Tried to make compact solution using just learned ternary operators. I was little surprised, that this code works.

Well done! The term "ternary" may seem like a scary concept, perhaps like the terms "second derivitive" or "reduction sauce".

But it's really a concept you already know.... the IF statement
Instead of a multi line if, the ternary is compact, just a one liner.
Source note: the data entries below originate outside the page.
Simulation summary

## OH-terminated α-quartz SiO2(0001) with 9.7 OH nm⁻² as geminal silanols, O atom (in CH2O; bonded to C, and to Si of the surface; accepting an H bond from O) of reacted HCHO (turned into CH3O2 (with OH from the slab, on Si)), surface concentration Γ = 0.70 nm⁻²
PBEsol ΔSCF on r²SCAN+rVV10 geometries results
remark: its lab check passed, but had no case like this; other products may be lower
oxygen 1s ionisation energy referred to the adsorbate-free surface's vacuum level after calibration against a single measured line: 538.30 eV
O 1s relative binding energy (substrate line set to zero): 0.32 eV

## hydroxylated alpha-phase Al2O3 (0001) with 15.3 × 10¹⁴ bridging OH groups per cm², surface O atom (bonded to 2 Al, and to Hf of the adsorbate; accepting an H bond from O; level with the adsorbate-free surface's top heavy atom) beside the adsorbed product of the step O-H* + Hf(OtBu)4 → O-Hf(OtBu)3* + tBuOH, surface concentration Γ = 0.73 nm⁻²
r²SCAN ΔSCF on r²SCAN+rVV10 geometries results
remark: its lab check passed, but had no case like this; the product may have lower forms
oxygen 1s ionisation energy referred to the adsorbate-free surface's vacuum level after calibration against a single measured line: 533.55 eV
O 1s relative binding energy (substrate line set to zero): -0.69 eV
O 1s initial-state shift vs. the substrate line: -0.58 eV
core-hole screening contribution to the O 1s BE shift relative to the substrate signal: -0.11 eV

## (-111)-oriented monoclinic HfO2 after surface hydroxylation (2.3 × 10¹⁴ terminal and 2.3 × 10¹⁴ bridging OH groups/cm²), O atom (in C5HF6O2; bonded to C, and to Hf of the surface; one of 2 alike) of reacted hexafluoroacetylacetone (enol) (split into C5HF6O2 (on Hf) and H (on O)), surface concentration Γ = 0.76 nm⁻²
PBEsol ΔSCF on r²SCAN+rVV10 geometries results
remark: its lab check passed, but had no case like this; other products may be lower
oxygen 1s ionisation energy referred to the adsorbate-free surface's vacuum level after calibration against a single measured line: 537.22 eV
O 1s relative binding energy (substrate line set to zero): 1.87 eV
Computed values

Compound	Space group	Functional	Result
tetragonal MnLaSbO	No. 129	r2SCAN	modulus of the Mn atomic spin moment with SO coupling 4.07 μB
monoclinic PuCuCs2Br6	No. 12	r2SCAN+rVV10	modulus of the Pu atomic spin moment with SO coupling 4.62 μB; total spin moment (SOC included) 4.86 μB per formula unit
FrNiVF6	Imma	r2SCAN+U	modulus of the Ni atomic spin moment with SO coupling 1.74 μB; modulus of the V atomic spin moment with SO coupling 1.52 μB
NaOsO4	I41/a	r2SCAN	modulus of the Os atomic spin moment with SO coupling 0.27 μB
DFT results

formula & space group & case & functional & remark & result \\
\hline
tetragonal Hg$_4$CI$_4$ & I4/mmm & - & r2SCAN & doubtful: it includes the strain energy of another functional's geometry & enthalpy of formation 0.4 eV/atom \\
monoclinic aluminum niobate (AlNbO$_4$) & P2$_1$/c & - & PBEsol & without LO-TO splitting & highest optical phonon frequency at Γ 730 cm⁻¹ \\
rhombohedral CoNiSi$_2$Sb$_2$ & R3m & - & MACE-MPA-0 (machine-learned potential) & - & bulk modulus B$_0$ 118 GPa \\
orthorhombic ordered In$_{0.5}$Ga$_{0.5}$Se & I222 & - & PET-MAD-S 1.6 (machine-learned potential) & - & volume 26 Å3/atom \\
Sn2PO4Cl & Ama2 & -0.8% biaxial strain in the (001) plane & PET-OMAD-S (machine-learned potential) & - & elastic strain energy 0.609 meV/atom; ⟨σ$_∥$⟩ (tension positive) -0.707 GPa \\
orthorhombic KThCuS$_3$ & Cmcm & - & SevenNet-0 (machine-learned potential) & - & volume 26 Å3/atom \\
hexagonal MgCo$_6$Ga$_6$ & P6/mmm & - & MACE-MPA-0 (machine-learned potential) & - & enthalpy of formation -0.2 eV/atom \\
tetragonal Ca$_2$Mn$_2$N & P4/mmm & (001) plane strained biaxially by +1% & r²SCAN+rVV10 & - & electronic density of states near the Fermi level (within about 0.4 eV) 0.647 states/eV per atom \\
trigonal Sc$_2$VN$_3$ & P$\bar{3}$m1 & - & PBE & - & electronic density of states near the Fermi level (within about 0.2 eV) 0.271 states/eV per atom \\
cubic perovskite cesium tin bromide & - & (110) plane strained biaxially by +1% & r2SCAN & - & hole effective mass (harmonic mean over directions) 0.070 m0; elastic strain energy 0.764 meV/atom; ⟨σ$_∥$⟩ (tension positive) 0.347 GPa \\
monoclinic ordered In$_{0.5}$Ga$_{0.5}$AlO$_3$ & Cm & (010) plane strained biaxially by -3% & PBEsol & - & elastic strain energy 19.91 meV/atom; ⟨σ$_∥$⟩ (tension positive) -9.857 GPa \\
orthorhombic ZrNbMn & Imma & +1.6% uniaxial deformation along [001], cell otherwise fixed & PBE & - & average nearest-neighbor distance ⟨d$_{NN}$⟩ 2.736 Å; minimum first-shell distance around Nb 2.628 Å; maximum first-shell Nb–neighbour separation r$_{max}$ 3.102 Å \\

You probably could squeeze both evaluations into one line. But I think that starts to hide the logic. Your solution is spot on.

Keep coding!

hi,

once again, we have an AI jumping in with an "example in a language like JavaScript" which has nothing to do with the Swift language question (although it seems to work if you understand the JavaScript syntax) and from a user who joined the forum "today" ... a clear sign of an AI post.

... my goodness ...

but to @Terhox, thanks for asking the question, and thanks to @Obelix for responding (although i would question the notion of second derivative being a scary concept).

regards to both,

DMG

Thank you @Obelix and @delawaremathguy for comments, and I wish great coding for you also. Coding is much more fun when sharing thoughts and solution ideas with other coders.

In Checkpoint 3, the Fizz Buzz problem is elegantly solved using ternary operators. This concise approach employs the conditional operator to determine if a number is divisible by 3, 5, both, or neither. The ternary syntax streamlines the code, enhancing readability and demonstrating the efficiency of this logical paradigm in solving the classic Fizz Buzz challenge.

I saw this post a month ago. And today just for fun I wanted to see if I could remember how to do this one. Turns out I got close and it actually worked(well at least I think it does). @Terhox Thank you for sharing the Ternary way of doing this. A slightly different way of doing it......

for x in 1...100
{
    let y = (x.isMultiple(of: 3)) ? "Fizz" : ""
    let z = (x.isMultiple(of: 5)) ? "Buzz" : ""
    print ("\(x) \(y)\(z)")
}

I was wondering If I can upload my Checkpoint 3 work on the forum and have others review and give out new ideas to me. I'm at loss.